Semi-quantification was performed by means of an external calibration curve. Due to the lack of reference substances the sample IPDI allophanat was diluted to different concentration levels between 0 and 5 mg/L. The obtained samples were derivatised with dibutylamine, too.
Transformation products:
no
Remarks:
Transformation products were screened but could not be identified.
Details on hydrolysis and appearance of transformation product(s):
In tests with 1 % modifyer (ACN) and a starting concentration of 2 mg/L no signals at all could be detected.
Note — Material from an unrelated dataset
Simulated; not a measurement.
{"formula": "Zr2Ge", "space_group": "P-62m", "property": "Raman spectrum", "method": {"name": "harmonic modes at Γ, from force constants by perturbation theory in r²SCAN", "program": "The DFT code, with our own scripts for the modes and their symmetries", "known_error": "In our tests on 8 metals, half of 23 measured Raman lines were met within 2.1%, but three were 13 to 15% off."}, "notes": ["Only a few kinds of bond are examined in naming a mode's motion, so it may also stretch others.", "The lines' areas aren't calculated.", "The k-points can move a metal's low modes far: in our tests a denser mesh raised one by half in one metal, and made a large imaginary one real in another."], "caution": "Some of these results are doubtful; see the notes after them.", "values": {"lines_allowed_by_symmetry": 10, "strongest_line_cm-1": null, "strongest_line_percent_of_area": null, "strongest_line_efficiency_1e-9_per_cm_per_sr": null, "total_efficiency_1e-9_per_cm_per_sr": null, "lines": [{"frequency_cm-1": 104, "symmetry": "E′", "kinetic_energy_and_motion": "Ge 52%, Zr 48%"}, {"frequency_cm-1": 136, "symmetry": "E′", "kinetic_energy_and_motion": "Zr 76%, Ge 24%"}, {"frequency_cm-1": 157, "symmetry": "A1′", "kinetic_energy_and_motion": "Zr 100%"}, {"frequency_cm-1": 162, "symmetry": "E″", "kinetic_energy_and_motion": "Zr 100%"}, {"frequency_cm-1": 179, "symmetry": "E″", "kinetic_energy_and_motion": "Zr 100%"}, {"frequency_cm-1": 191, "symmetry": "E′", "kinetic_energy_and_motion": "Zr 73%, Ge 27%"}, {"frequency_cm-1": 202, "symmetry": "E′", "kinetic_energy_and_motion": "Ge 74%, Zr 26%; stretches Zr–Ge"}, {"frequency_cm-1": 208, "symmetry": "A1′", "kinetic_energy_and_motion": "Zr 100%"}, {"frequency_cm-1": 222, "symmetry": "E′", "kinetic_energy_and_motion": "Ge 50%, Zr 50%; stretches Zr–Ge"}, {"frequency_cm-1": 254, "symmetry": "E′", "kinetic_energy_and_motion": "Zr 56%, Ge 44%; stretches Zr–Ge"}], "optical_modes_by_where_symmetry_allows_them": {"Raman": "2A1′ + 2E″", "infrared": "3A2″", "Raman and infrared": "6E′", "neither Raman nor infrared": "A1″ + 2A2′"}}, "structure": {"cell": {"a": 7.446, "c": 3.814}, "sites": [["Zr", "3f", 0.4048, 0, 0], ["Zr", "3g", 0.7433, 0, 0.5], ["Ge", "1a", 0, 0, 0], ["Ge", "2d", "1/3", "2/3", 0.5]], "relaxed_in": "r²SCAN", "starting_structure": "a calculated one from the Alexandria database"}, "ground_state": {"method": "r²SCAN", "program": "dft", "energy_above_hull_meV_per_atom": 28, "magnetic_order": "none"}, "notes_on_the_results": {"notes": ["In r²SCAN the crystal has no gap, so any laser would be in resonance.", "A separate calculation of its harmonic spectrum, by frozen waves, found no imaginary mode at its own wavevectors.", "The remaining notes are on the crystal's structure and ground state.", "The crystal lies 28 meV per atom above another structure of this formula, one built by analogy with a form of Hf₂Ge, in space group I4/mcm."]}, "run_times": {"this_property": ["r²SCAN DFPT Γ-point phonons with their ground state (9 atoms, 637 k-points): 20 min on 16 vCPUs (Intel Xeon)."]}}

This was found although the starting concentration of 2 mg/L was not that low and the analytical instrumentation used (UPLC with high resolution mass spectroscopy)
pH:
4
Temp.:
23 °C
DT50:
ca. 4 h
Type:
(pseudo-)first order (= half-life)
Remarks on result:
other: The degradation of three main components was monitored: C28H46N4O3, C29H48N4O5 and C36H54N6O6
pH:
7
Temp.:
23 °C
DT50:
ca. 2 h
Type:
(pseudo-)first order (= half-life)
Remarks on result:
other: The degradation of three main components was monitored: C28H46N4O3, C29H48N4O5 and C36H54N6O6
pH:
9
Temp.:
23 °C
DT50:
ca. 2 h
Type:
(pseudo-)first order (= half-life)
Remarks on result:
other: The degradation of three main components was monitored: C28H46N4O3, C29H48N4O5 and C36H54N6O6
Other kinetic parameters:
No kinetic parameters were calculated. The half life was estimated using the degradation curves yielding a half-life of about 2 hours.
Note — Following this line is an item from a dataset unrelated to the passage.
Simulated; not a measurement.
{"formula": "BiPaTe4", "space_group": "P2/m", "property": "electric field gradients and quadrupole couplings", "method": {"name": "r²SCAN+rVV10", "program": "dft", "known_error": "In our tests on 74 crystals, 83 quadrupole couplings of various elements lay typically 10% from the measured ones, and within 25% four times in five, though small ones can be far off."}, "notes": ["The gradients are for atoms at rest. Vzz is the tensor's principal value of largest size. A coupling is the size of eQVzz/h, for the isotope's tabulated quadrupole moment Q (Stone, IAEA, INDC(NDS)-0833, 2021, and for Bi arXiv:2503.19488). A site's number counts its element's sites in the structure's order. The gradients are calculated with harder PAW data than usual, which can change the gradients at elements other than Bi by about a tenth.", "Spin–orbit coupling is left out, which can move the gradients at and beside Bi, Pa and Te. In our tests it moved some heavy elements' by next to nothing, and Bi's in Bi₂Se₃ by over half.", "The remaining notes are on the crystal's structure and ground state.", "Few compounds of Pa have been made, so a missing competing phase is likelier than usual.", "Without spin–orbit coupling, the gap in r²SCAN+rVV10 of a compound of Pb, Bi or Po can be far wider than the real one, as it is in PbTe and Bi₂Te₃.", "With spin–orbit coupling a gap in r²SCAN+rVV10 is usually too narrow, so it needn't be nearer the real one than the gap without."], "structure": {"cell": {"a": 7.529, "b": 4.387, "c": 7.292, "beta": 110.31}, "sites": [["Bi", "1a", 0, 0, 0], ["Pa", "1e", 0.5, 0.5, 0], ["Te", "2m", 0.2602, 0, 0.7439], ["Te", "2n", 0.2686, 0.5, 0.2578]], "relaxed_in": "r²SCAN+rVV10", "starting_structure": "a calculated one from the Alexandria database"}, "values": {"sites": {"Bi": {"Vzz_1e21_V_per_m2": 16.9, "asymmetry": 0.43, "Vzz_axis": "at 67° to its shortest bond (to Te)", "isotope": "209Bi", "quadrupole_coupling_size_MHz": 172, "highest_NQR_line_MHz": 28.3}, "Pa": {"Vzz_1e21_V_per_m2": 11.4, "asymmetry": 0.67}, "Te1": {"Vzz_1e21_V_per_m2": 21.6, "asymmetry": 0.06}, "Te2": {"Vzz_1e21_V_per_m2": -26.3, "asymmetry": 0.06}}}, "ground_state": {"method": "r²SCAN+rVV10", "program": "dft", "energy_above_hull_meV_per_atom": 46, "magnetic_order": "none"}, "notes_on_the_results": {"notes": ["By Löwdin's projections, Bi's p orbital along the axis of Vzz holds 0.80 electrons, and the two across it 0.86 each on average. These counts move charge from anions to cations, so they compare only between sites with like neighbours, and to about 0.03 electron. In our tests an imbalance of under 0.2 electron followed the gradient poorly."]}, "run_times": {"this_property": ["r²SCAN+rVV10 single point with electric field gradients (6 atoms, 168 k-points, 800 eV cutoff): 3.0 min on 4 vCPUs (Intel Xeon).", "r²SCAN+rVV10 single point (6 atoms, 168 k-points): 36 s on 4 vCPUs (Intel Xeon).", "Together these used 15 vCPU-minutes."]}}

Validity criteria fulfilled:
no
Remarks:
Due to the rapid hydrolysis and the difficult behavour of the substance in water the reproducibility between replicates is higher than foreseen in the guideline. Nevertheless, a trend can clearly be seen and an estimation of the half-life can be given
Conclusions:
Three main components of the substance yielded in half-lives of about two hours at 23 °C. No degradation products could be found although a sensitive UPLC-HRMS method has been used. It is therefore assumed that oligomeric and polymeric ureas are the hydrolysis products.
Executive summary:

Several attempts have been made to find a guideline compliant and technically feasible way in order to describe the hydrolysis behaviour. The challenge was to reduce the start concentration of the substance which - on the one hand - is suspected to have an extremely poor water solubility (QSAR estimation: about 1 ng/L) and - on the other hand - shall be kept soluble in water containing not more than 1 % modifier. For this goal high-end technology (UPLC-high-resolution-mass spectrometry) was used. Finally, conditions were found which in fact led to increased variations between replicates but showed a tendency in the hydrolysis behaviour. For the main components, a half-life of about 4 hours at room temperature in pure water is estimated. However, it was found that already at time zero a relevant portion of the substance (>50 %) had been disappeared. After having performed all these experiments we believe that an OECD 111 hydrolysis test at 3 pH-values could be performed but it is doubtful whether the guideline´s criteria, especially those for repeatability (recovery >70 %) can be fulfilled. Nevertheless, in view of the complex nature of the substance, a hydrolysis study even not fulfilling all quality criteria would give useful data on half-lifes and hydrolysis products. In one pre-test using low concentrations, structure elucidation of hydrolysis products was performed, but no relevant structures were found. It is well known that isocyanates rapidly react with water under formation of an amino group. The amino group is rather nucleophilic and reacts further with remaining isocyanate groups yielding urea substances. The three main products which also have the lowest molecular weight of the constituents are C28H46N4O5 (518 D), C29H48N4O5 (532 D) and C36H54N6O6 (666 D). They consist of two or three isocyanate groups. This means that ureas formed by two isocynate groups have molecular weights of at least 1000 D, and ureas formed by reaction of three isocyanate groups have molecular weights >1500 D. The detection range of the HRMS instrument used is up to 1800 D. As none of these lower ureas have been formed it can be assumed that higher oligo and polyureas are formed which cannot be detected with the instrument used.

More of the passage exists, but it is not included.